TEXT FOR ANALYSIS:
※ ※ ※
Not just any ol’ road game. Not a road game in a tiny gym against a team that went 9-23 in an AQ conference.

How about you open your title defense in the Carrier Dome against Syracuse?

Sounds like a lot of fun.

Tony Bennett addressed how opening with Syracuse – Wednesday night, 9 p.m., ACC Network, be there, or be square – has impacted his preseason prep.

“We’re practicing against the zone. I think we’re doing that a lot,” he said, then chuckled.

Even better, that, having to break in an inexperienced backcourt – Bennett loses De’Andre Hunter, Ty Jerome and Kyle Guy – against that Syracuse 2-3 zone.

On Jim Boeheim’s side of the ledger, he has a lot to account for in terms of losses as well, in the form of three of his top four scorers from a year ago – Tyus Battle (17.2 ppg), Oshae Brissett (12.4 ppg) and Frank Howard (8.9 ppg).
※ ※ ※
EXERCISE 1: List all the players that the text about opening the season against Syracuse names as losses for Tony Bennett or Jim Boeheim.
EXERCISE 2:
Using the text about opening the season against Syracuse, answer these questions:
(a) In which building is the title defense to open?
(b) At what time and on which network is the Wednesday night game?
(c) How many points per game are given for Oshae Brissett?

RECORDED DATA:
※ ※ ※
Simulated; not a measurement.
{"formula": "MnPd0.75Ni0.25", "space_group": "P4/mmm", "property": "random alloy", "of": {"alloy": "MnPd1-xNix", "x": 0.25}, "method": {"name": "r²SCAN on a special quasirandom cell of 64 atoms, at 0 K and without the entropy of mixing", "program": "The DFT code, and icet 4.0 for the arrangement", "known_error": "We have no test on such alloys, and in our tests on eight alloys of two metals, the mixing energy missed the measured or fitted one by 17 meV per atom on average, and by 48 in Cu–Au."}, "notes": ["In our tests on metals, r²SCAN made strong magnets' moments 14% too large on average, and gave moments to many that have no magnetic order, which can also shift a mixing energy.", "The distances are means over each shared site's 12 nearest atoms.", "The formation energy is relative to antiferromagnetic δ-Mn (lower in r²SCAN than its usual form), ferromagnetic fcc Ni and fcc Pd (ferromagnetic in r²SCAN, unlike the real metal; the moments lower that metal by about 10 meV per Pd atom)."], "values": {"mixing_energy_meV_per_atom": 32.1, "interaction_parameter_eV_per_shared_site": 0.342, "formation_energy_eV_per_atom": -0.449, "net_spin_moment_μB_per_atom": 0.0, "mean_sizes_of_spin_moments_in_atomic_spheres_μB": {"Mn": 4.0}, "density_g_per_cm3": 8.83, "volume_Å3_per_atom": 14.05, "volume_above_vegards_law_percent": -0.8, "mean_nearest_neighbour_distances_Å": {"Mn–Pd": 2.69, "Mn–Ni": 2.64, "Pd–Pd": 2.81, "Pd–Ni": 2.77, "Ni–Ni": 2.72}}, "structure": {"cell": {"a": 2.79, "c": 3.608}, "sites": [["Mn", "1a", 0, 0, 0], [{"Pd": 0.75, "Ni": 0.25}, "1d", 0.5, 0.5, 0.5]], "relaxed_in": "r²SCAN", "starting_structure": "one between the relaxed MnPd and MnNi, both begun in the structure of MnPd, which is a calculated one from the Materials Project"}, "ground_state": {"method": "r²SCAN", "program": "dft", "energy_above_hull_meV_per_atom": 32}, "notes_on_the_results": {"notes": ["MnNi relaxes far from this structure, into space group Pm-3m, and the mixing energy and Vegard's law are taken from that form.", "The mixing energy takes the end members on the cell's own k-points, and would be 32.1 meV per atom with them on their usual meshes. In our tests on small cells of metals, the k-points left errors of up to 4 meV per atom in the mixing energy.", "The cell's spins were started in the antiferromagnetic order that was found for MnPd. Another cell, which was started in MnNi's order, gave a mixing energy of 90.8 meV per atom, at x = 0.25. No other start was tried, so a lower state may exist, and a real alloy's spins may be disordered. The mixing energy is taken from each end member's own lowest state, which for MnNi is ferromagnetic.", "MnPd has no spin on some or all of the sites of Ni, whose spins were started all parallel, which needn't be their own order.", "The structure is the supercell's average, in MnPd's symmetry, and the atoms lie up to 0.10 Å from its sites. A learned potential took the relaxation's first steps, and DFT finished it."]}, "run_times": {"this_property": ["r²SCAN single point, 9 runs (spin-polarised): from 3 s (4 atoms, 144 k-points) to 11 s (4 atoms, 1,728 k-points, light settings) on 4 vCPUs (AMD EPYC), summing to 62 s.", "r²SCAN single point (8 atoms, 864 k-points, spin-polarised, light settings): 8 s on 16 vCPUs (AMD EPYC).", "r²SCAN relaxation, 6 runs (spin-polarised): from 9 s (4 atoms, 576 k-points, 7 steps) to 28 s (4 atoms, 588 k-points, 11 steps) on 4 vCPUs (AMD EPYC), summing to 96 s.", "r²SCAN relaxation, 3 runs (4 atoms, spin-polarised, 5 steps): from 8 s (15×15×15 k-mesh) to 22 s (3,528 k-points) on 16 vCPUs (AMD EPYC), summing to 45 s.", "r²SCAN single point (2 atoms, 2,916 k-points, spin-polarised, light settings): 5 s on 4 vCPUs (AMD EPYC).", "r²SCAN single point with band energies (4 atoms, 3,528 k-points, bands at 328 k-points, spin-polarised): 10 s on 16 vCPUs (AMD EPYC).", "The learned potential PET-OMat, first guess at the structure, which DFT may not use (4 atoms): 9 s on 4 vCPUs (AMD EPYC).", "r²SCAN single point, 26 runs (spin-polarised): from 3 s (4 atoms, 180 k-points) to 65 s (4 atoms, 1,920 k-points) on 4 vCPUs, summing to 5.8 min.", "r²SCAN single point, 5 runs (spin-polarised): from 13 s (16 atoms, 256 k-points, light settings) to 11 min (64 atoms, 5×5×5 k-mesh) on 16 vCPUs, summing to 22 min.", "r²SCAN relaxation, 5 runs (4 atoms, spin-polarised): from 8 s (300 k-points, 4 steps) to 16 s (784 k-points, 10 steps) on 4 vCPUs (AMD EPYC), summing to 57 s.", "r²SCAN relaxation, 6 runs (spin-polarised): from 12 s (8 atoms, 392 k-points, 7 steps) to 9.2 min (64 atoms, 60 k-points, 7 steps) on 16 vCPUs (AMD EPYC), summing to 19 min.", "r²SCAN single point with band energies, 3 runs (2 atoms, 8,788 k-points, spin-polarised): from 5 s to 8 s (both of those: bands at 4 k-points) on 4 vCPUs (AMD EPYC), summing to 21 s.", "The learned potential PET-OMat, relaxations of the shaken end members, with the choice of their supercell (64 atoms): 19 s on 4 vCPUs (AMD EPYC).", "icet and the learned potential PET-OMat, search for a special quasirandom structure, and its relaxation to start DFT from (64 atoms): 36 s on 4 vCPUs (AMD EPYC).", "Together these used 12 vCPU-hours.", "Its runs, timed or not, include those on its pure end members."]}}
※ ※ ※
EXPECTED OUTPUT 1:
- De’Andre Hunter
- Ty Jerome
- Kyle Guy
- Tyus Battle
- Oshae Brissett
- Frank Howard

EXPECTED OUTPUT 2:
(a) The Carrier Dome
(b) 9 p.m., on ACC Network
(c) 12.4